> **Exercise goal**
According to the passage about attitudes toward Catholicism, what may the self-righteous Christian try to engage others in?

> **Selected passage**
5 Follow this link » The Life of St. Teresa of Jesus and search for the relevant quotation.
Part 1 – One or Many? | Part 3 – coming soon…
Projection onto the Big Bad Wolf
Now we turn to those who dislike Catholicism mostly because of their baggage—that is, their unresolved psychological issues.
Some Christians routinely advocate angry, hateful behavior. And if they see any vice among individual Catholics they arguably project their own anger – and other shortcomings – onto Catholicism as a whole. This type of Christian is self-perceived as genuine and true while Catholics are deemed invalid.
The self-righteous Christian may try to engage others in heated messaging wars over specific points of doctrine. With these individuals, the ideal of loving within the mystical body of Christ gets twisted into something more like negative attention seeking, stemming from an unresolved personal issue.

> **Data for review**
# Output of a DFT surrogate for materials that may not exist (not first-principles results)

NaLa6FeSe6 (C2/m)
functional: ML-r2SCAN+rVV10
interband ε_2 at 0.5 eV: 29.7

TiV₄Mo₅ (P4/mmm, no. 123)
functional: ML-r²SCAN
interband ε_2 at 0.5 eV: 84

SrZn₃Al (I4mm, no. 107)
functional: ML-r²SCAN
interband ε_2 at 0.5 eV: 46

CaCu₂Hf (R3̄m, no. 166)
functional: ML-r²SCAN
interband ε_2 at 0.5 eV: 52

ScCo₃Ni (Pm3̄m, no. 221)
functional: ML-r²SCAN
interband ε_2 at 0.5 eV: 63

Hf₅NbRu₆ (Immm, no. 71)
functional: ML-r²SCAN
interband ε_2 at 0.5 eV: 45.4

W₃BC₂ (P6̄m2, no. 187)
functional: ML-r²SCAN
interband ε_2 at 0.5 eV: 14.2

Pd₂PtS₄ (Imma, no. 74)
functional: ML-r²SCAN
interband ε_2 at 0.5 eV: 16.7

Mn₆SiAsP₃ (P6̄m2, no. 187)
functional: ML-r²SCAN
interband ε_2 at 0.5 eV: 57

Ti₃InB (Pm3̄m, no. 221)
functional: ML-r²SCAN
interband ε_2 at 0.5 eV: 11.1

Mn28In11Sb7C15 (Pnma)
functional: ML-r²SCAN
interband ε_2 at 0.5 eV: 52

Zr10RhSb5 (I422)
functional: ML-r²SCAN
interband ε_2 at 0.5 eV: 78

TiNi15Si4 (P4/mmm)
functional: ML-r²SCAN
interband ε_2 at 0.5 eV: 34.8

ZnPtGaGe (C2/m)
functional: ML-r²SCAN
interband ε_2 at 0.5 eV: 46

Au₄Tl₂Si (C2/m, no. 12)
functional: ML-r²SCAN
interband ε_2 at 0.5 eV: 53

Ti3ZnGe3B2 (Cmmm)
functional: ML-r²SCAN
interband ε_2 at 0.5 eV: 48

La₃Pt₇Cu₂ (R3̄m, no. 166)
functional: ML-r²SCAN
interband ε_2 at 0.5 eV: 67

Sc₂OSe (R3m, no. 160)
functional: ML-r²SCAN
interband ε_2 at 0.5 eV: 28.0

HfZrCu₁₂Ni₂ (Pmm2, no. 25)
functional: ML-r²SCAN
interband ε_2 at 0.5 eV: 112

Y₂Ag₃Al₃ (Pmmm, no. 47)
functional: ML-r²SCAN
interband ε_2 at 0.5 eV: 56

InPdRhTe₂ (I4̄m2, no. 119)
functional: ML-r²SCAN
interband ε_2 at 0.5 eV: 46

MnMg₅ (Pmma, no. 51)
functional: ML-r²SCAN
interband ε_2 at 0.5 eV: 100

MgCoPtZn (F4̄3m, no. 216)
functional: ML-r²SCAN
interband ε_2 at 0.5 eV: 50

La₂Co₃Se₂S₄O₄ (P2/m, no. 10)
functional: ML-r²SCAN
interband ε_2 at 0.5 eV: 4.46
Estimates, from a fitted model

The room-temperature ML-estimated bulk modulus for RbFeAgF4 is approximately 70 GPa.

The room-temperature ML-estimated bulk modulus for Fe<sub>3</sub>GdB<sub>2</sub> is approximately 150 GPa.

The room-temperature ML-estimated bulk modulus for Na<sub>14</sub>WMn<sub>3</sub>S<sub>2</sub>O<sub>14</sub> (space group C2/m) is approximately 41.3 GPa.

The room-temperature ML-estimated bulk modulus for Pd<sub>2.696</sub>Au<sub>0.224</sub>Cd<sub>0.224</sub>Sn<sub>0.856</sub> is approximately 149 GPa.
According to ML-HSE06 + SOC, In₀.₆₂₅Al₀.₂₅Ga₀.₁₂₅As/AlSb, coherently strained to (001)-oriented AlAs₀.₃₁₂₅P₀.₆₈₇₅ (remark: this method failed a lab check) has an Ec(AlSb) - Ec(In₀.₆₂₅Al₀.₂₅Ga₀.₁₂₅As) of 0.02 eV.
According to ML-HSE06 + SOC, Al₀.₅₆₂₅Ga₀.₄₃₇₅N/In₀.₁₂₅Ga₀.₈₇₅N, coherently strained to (0001)-oriented ZnO (remark: this method failed a lab check) has an Ec(In₀.₁₂₅Ga₀.₈₇₅N) - Ec(Al₀.₅₆₂₅Ga₀.₄₃₇₅N) of -0.95 eV.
{"formula": "orthorhombic Sr₅LaIn₆", "sg": "Cmmm, No. 65", "xc": "ML-DFT (r2SCAN)", "R_min at the reflectivity dip [%]": 57.5}
{"formula": "trigonal CoIr", "sg": "P3̄m1, No. 164", "xc": "ML-DFT (r2SCAN)", "R_min at the reflectivity dip [%]": 65.9}
{"formula": "monoclinic Hf₂VIn", "sg": "C2/c, No. 15", "xc": "ML-DFT (r2SCAN)", "R_min at the reflectivity dip [%]": 47.9}
{"formula": "tetragonal Th₃Mo₂Os₅", "sg": "P4/mmm, No. 123", "xc": "ML-DFT (r2SCAN)", "R_min at the reflectivity dip [%]": 55.4}
{"formula": "orthorhombic Cu₂AuAg", "sg": "Pmmn, No. 59", "xc": "ML-DFT (r2SCAN)", "R_min at the reflectivity dip [%]": 48.8}
{"formula": "orthorhombic MgRh₆Ni₅", "sg": "Immm, No. 71", "xc": "ML-DFT (r2SCAN)", "R_min at the reflectivity dip [%]": 65.6}
{"formula": "orthorhombic Ta₅Sn₆Nb", "sg": "Immm, No. 71", "xc": "ML-DFT (r2SCAN)", "R_min at the reflectivity dip [%]": 45.7}
{"formula": "trigonal VMoN", "sg": "P3m1, No. 156", "xc": "ML-DFT (r2SCAN)", "R_min at the reflectivity dip [%]": 54.5}
{"formula": "tetragonal Rh₄AgSbP", "sg": "P4/mmm, No. 123", "xc": "ML-DFT (r2SCAN)", "R_min at the reflectivity dip [%]": 47.7}
{"formula": "orthorhombic Pt₆CuAl₅", "sg": "Immm, No. 71", "xc": "ML-DFT (r2SCAN)", "R_min at the reflectivity dip [%]": 43.0}
{"formula": "hexagonal BaC₆Sb₄", "sg": "P6̄m2, No. 187", "xc": "ML-r²SCAN+rVV10", "R_min at the reflectivity dip [%]": 27.0}
{"formula": "hexagonal YTiC₂", "sg": "P6₃/mmc, No. 194", "xc": "ML-DFT (r2SCAN)", "R_min at the reflectivity dip [%]": 29.0}
{"formula": "orthorhombic Ti₂TaIr₃", "sg": "Pmma, No. 51", "xc": "ML-DFT (r2SCAN)", "R_min at the reflectivity dip [%]": 51.7}
{"formula": "hexagonal BaCaIr₂O₆", "sg": "P6₃22, No. 182", "xc": "ML-DFT (r2SCAN)", "R_min at the reflectivity dip [%]": 6.1}
{"formula": "orthorhombic Ni₄B₂P", "sg": "Pnma, No. 62", "xc": "ML-DFT (r2SCAN)", "R_min at the reflectivity dip [%]": 45.1}
{"formula": "La2LiAgPd2In3", "sg": "Amm2", "xc": "ML-DFT (r2SCAN)", "R_min at the reflectivity dip [%]": 45.8}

> **Output below**
Heated messaging wars over specific points of doctrine.